If you aren't running a hard drive in a raid, if it's just one drive in a desktop, generally speaking, if there's a problem? you want the thing to keep retrying, if there is any chance at all that it might be able to resolve the problem.
If it's just one drive in a desktop, it's almost always best to do something that will make the drive go slower than to cause the drive to fail.
My situation? where drives are sitting in a RAID? almost the exact opposite.
So yeah; me? I spend twice as much money to get "enterprise" drives that are almost identical, mechanically, but come with slightly better firmware. Firmware that just fails, rather than waking me up in the middle of the night.
(A friend of mine has been telling me: "Luke, a hung drive is just a special case of a slow drive; You need to monitor read/write latency and proactively fail slowish drives. check out blocktrace" - and he's probably right.)
Note, WD has TLER, which they say you can change with WDTLER.exe. In my experience? works on about half the drives you try, and even then those drives are far more likely to get slow (but not completely hang) than an 'enterprise' drive.
Now... let's talk about bad sectors. Filesystems have been handling bad sectors, well, for most of my life now. they can do it fairly well.
The problem with letting the firmware handle bad sectors is that the OS doing read/write reordering assumes that if you write sector 559 560 561, those are physically sequential. Once the hardware firmware remaps sector 560 off into the fucking boonies, my nice sequential read is now completely fucking random... and way slower. My point is that something like ZFS can handle bad sectors way better than the drive firmware, because it's got a lot more information. A lot more information in the case of read errors... all the firmware can do is hang you up retrying; the RAID layer could actively grab that block from another drive.
So yeah, they have information I don't have... and my computer would go dramatically faster if I could have that information. My pager
From what I know when a drive "reallocates a sector" it actually reallocates a track or something very close to that. So that at least for the rotational sequencing the performance will not change that much. Ofcourse, the track that used to be just one track seek away now became further off.
There are also several places along the way where reallocations go to and the drive tries to find the closest one to the reallocated tracks to avoid too large seeks.

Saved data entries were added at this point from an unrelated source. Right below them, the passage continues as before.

Crystal record: Sc2Rh3Ge (R-3m)

This crystal was built from Y2Rh3Ge (R-3m) by replacing Y by Sc.

r2SCAN: meta-GGA DFT (our DFT code), gave the structure
PBEsol: plane-wave DFT (our DFT code), relaxed for itself

Computing times, on virtual CPUs of a shared AMD EPYC server
Method | k-points | One run
r2SCAN (our DFT code) | 9×9×9 | 51 s on 1 CPU
PBEsol (our DFT code) | 9×9×9 | 30 s on 1 CPU
OFR2 (VASP) | 9×9×9 | not given
r2SCAN+SOC (our DFT code) | 9×9×9 | 84 s on 1 CPU
HSE06 (our DFT code) | 7×7×7 | 39 s on 4 CPUs
One run is the wall time to compute the 6-atom cell from scratch, at fixed geometry with those k-points, plus any analysis of its bands, orbitals and charges, which differs between methods.

The plasma energy is the unscreened one, from the bands' slopes on the Fermi surface, which was sampled on a fine grid of its own, and not on the k-mesh. It is not the plasmon's energy, which is shifted by transitions between bands. Among metals that have been measured, Drude fits to optical data mostly come within 10% of such values for simple and noble metals. They are up to about 40% lower for transition metals and their compounds, and lower still for strongly correlated ones. The mean over directions is a root mean square, and can be far from the value in any one direction: here the values in the basal plane and along c differ by a factor of up to 1.9. The resistivity is only the part that phonons cause in a perfect, ordered crystal, by the Boltzmann equation with harmonic phonons and no thermal expansion. In tests, half of 74 compounds measured 1.1 to 2 times r2SCAN's value, or 1.2 to 2.1 times PBEsol's, in part from their defects. A quarter measured more, carbides often several times as much, and a few about a third less than was computed. With a mean free path under about 3 nm a real metal's resistivity begins to saturate. That is left out, and may be why PBEsol puts titanium's and vanadium's about 25% high. Vanadium's is 60% high in r2SCAN, which makes its coupling too strong. The mean over directions is the inverse of the mean conductivity, and is near a polycrystal's value.

The crystal is trigonal (R-3m). Its primitive cell in POSCAR format:
Sc2Rh3Ge
1.0
2.7077 1.5633 3.8203
-2.7077 1.5633 3.8203
0 -3.1266 3.8203
Ge Sc Rh
1 2 3
Direct
0 0 0
0.3703 0.3703 0.3703
0.6297 0.6297 0.6297
0 0 0.5
0.5 0 0
0 0.5 0

At 0 K, r2SCAN finds no imaginary vibration in a supercell of 162 atoms.

Property | r2SCAN | PBEsol
Formation energy (eV/atom) | −0.926 | −0.888
Volume per atom (Å³) | 16.17 | 15.88
Resistivity from phonons at 300 K (mean over directions), in μΩ cm | 47.1 | 41.0
Drude plasma energy (mean over directions), in eV | 4.32 | 4.34

It has no band gap in r2SCAN, and the states at the Fermi level are mainly Rh d and Sc d. It has none in HSE06 either.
Nb3Mo3RuRh (Pmm2)

This crystal was built from Nb3Mo3RuIr (Pmm2; itself made from Mo6RuIr by substitution) by replacing Ir by Rh.

We optimised the atoms and lattice with plane-wave r2SCAN in our DFT code, keeping the symmetry. For comparison we relaxed it with the hybrid HSE06 (our DFT code), PBEsol (our DFT code) and the machine-learned potential PET-OMat-S.

Computing times, on virtual CPUs of a shared Intel Xeon server
Method | k-points | One run
r2SCAN (our DFT code) | 8×8×8 | 1.9 min on 2 CPUs
r2SCAN (VASP) | 8×8×8 | not given
PBEsol (our DFT code) | 8×8×8 | 2.7 min on 1 CPU
r2SCAN+SOC (our DFT code) | 8×8×8 | 4.6 min on 4 CPUs
HSE06 (our DFT code) | 7×7×7 | 1.8 min on 8 CPUs
HSEsol (our DFT code) | 7×7×7 | 2.1 min on 8 CPUs
PET-OMat-S | n/a | under 1 s on 1 CPU
One run is the wall time to compute the 8-atom cell from scratch, at fixed geometry with those k-points, plus any analysis of its bands, orbitals and charges, which differs between methods.

HSE06 tends to make a metal's bands too wide and its moments too large, so a GGA is often nearer to measurement. The density of states is a broadened average over interpolated bands, and can be 20% or more from the value at the Fermi level itself.

The crystal is orthorhombic (Pmm2). Its primitive cell in extended XYZ format, in Å:
8
Lattice="5.058 0 0 0 5.0398 0 0 0 5.047" pbc="T T T"
Nb 1.261 0 2.507
Nb 0 2.52 3.789
Nb 3.797 0 2.507
Mo 2.529 3.783 0.024
Mo 2.529 1.257 0.024
Mo 0 2.52 1.259
Ru 0 0 5.01
Rh 2.529 2.52 2.544

At 0 K, PBEsol finds an imaginary vibration in a supercell of 64 atoms, which may only come from too few k-points.

Property | r2SCAN | HSE06 | PBEsol | PET-OMat-S
Formation energy (eV/atom) | −0.128 | −0.151 | −0.116 | −0.113
Volume per atom (Å³) | 16.08 | 15.84 | 15.76 | 16.33
Bulk modulus (GPa) | n/a | n/a | 253 | 224
Density of states at E_F (states/eV per atom) | 0.98 | 0.76 | 1.01 | n/a
Shear modulus (GPa) | n/a | n/a | 94 | 98
Debye temperature from elasticity (K) | n/a | n/a | 406 | 415
Highest phonon at Γ (cm⁻¹) | n/a | n/a | 314 | 320

It has no band gap in r2SCAN, and the states at the Fermi level are mainly Mo d and Nb d. It has none in HSE06 or HSEsol either.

My understanding is that the effective width of the write head is 10x the width of the read head... E.g. with the right firmware, it should be possible, if you are okay with a write-once medium, to write the outermost track, move the write head in 1/10th what you'd normally move it, then write the next track, etc... and get 10x the space out of the drive you normally would. In theory, the read head wouldn't have trouble. (of course, this would be write once storage, as the effective width of your write head is still pretty huge; but for a bunch of things? I can totally work with that... if more than X% of a drive was garbage data, I copy the good data to a new drive and reformat the old one. Done.)
I hear rumors that both the major drive manufacturers are actually shipping drives with this technology, but are only selling those drives to really big players, for some reason.
Here's a reasonable reference to the 'shingle' technology, and he roadmap for the rest of us:
http://www.theregister.co.uk/2013/06/25/wd_shingles_hamr_roa...
but that's the thing, with the datasheets (and, well, a lot more skill than I personally have) we should be able to setup something like shingling on the cheap disks we have today.
Of course, from reading the article, I'm not sure I'm any closer to that particular dream.